Morgan Stanley (NYSE:MS) announced that it plans to cut its stock-trading staff by 5%, as part of its year-end exercise to reduce surplus workers. On Friday, Morgan Stanley stock fell 3.37%, which ended at $31.29, and has fallen 5.63% since the start of December. The market's reaction to the job cuts has been unfavorable, because profitability levels have not changed much since the job cut spree started. After the market closed yesterday, the stock fell a further by 1.02% in after-market trading.
The decision may help reduce salary expenses but has also affected morale. Morgan Stanley’s equity-trading department was able to boost revenue by 19% to $6.31 billion for the first nine months this year, the biggest gain by any major global bank. During the last three months, the stock has declined 4.93%, compared to the S&P500, which rose 2.6% during the same time period.
Morgan Stanley says the decision was taken to improve performance.

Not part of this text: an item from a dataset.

{"formula": "Zr2GaB", "sg": "No. 166", "case": "-1% (11-20) biaxial strain", "xc": "r2SCAN+SOC", "density of states within about 0.2 eV of the Fermi level [states/eV per atom]": 0.416, "mean Fermi velocity [10⁵ m/s]": 5.219, "energy relative to the unstrained cell [meV/atom]": 2.507, "mean in-plane stress, positive in tension [GPa]": -2.238}
{"formula": "IrHgSe4", "sg": "No. 10", "case": "cell parameters taken from IrHgS4", "xc": "GGA-PBEsol", "density of states within about 0.2 eV of the Fermi level [states/eV per atom]": 0.423}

This decision is not linked with the bank’s decision to cut 25% of its bond-trading staff in November.
Morgan Stanley rival Goldman Sachs (NYSE:GS) is also expected to cut the same percent of employees at the start of next year. But at the start of November, Goldman took major steps to revamp its training program for its new hires.
Executives at both banks are looking for ways to trim costs in any way possible. Steps taken by the banks to cut costs include contracting the retail business, and improving efficiency by developing better software.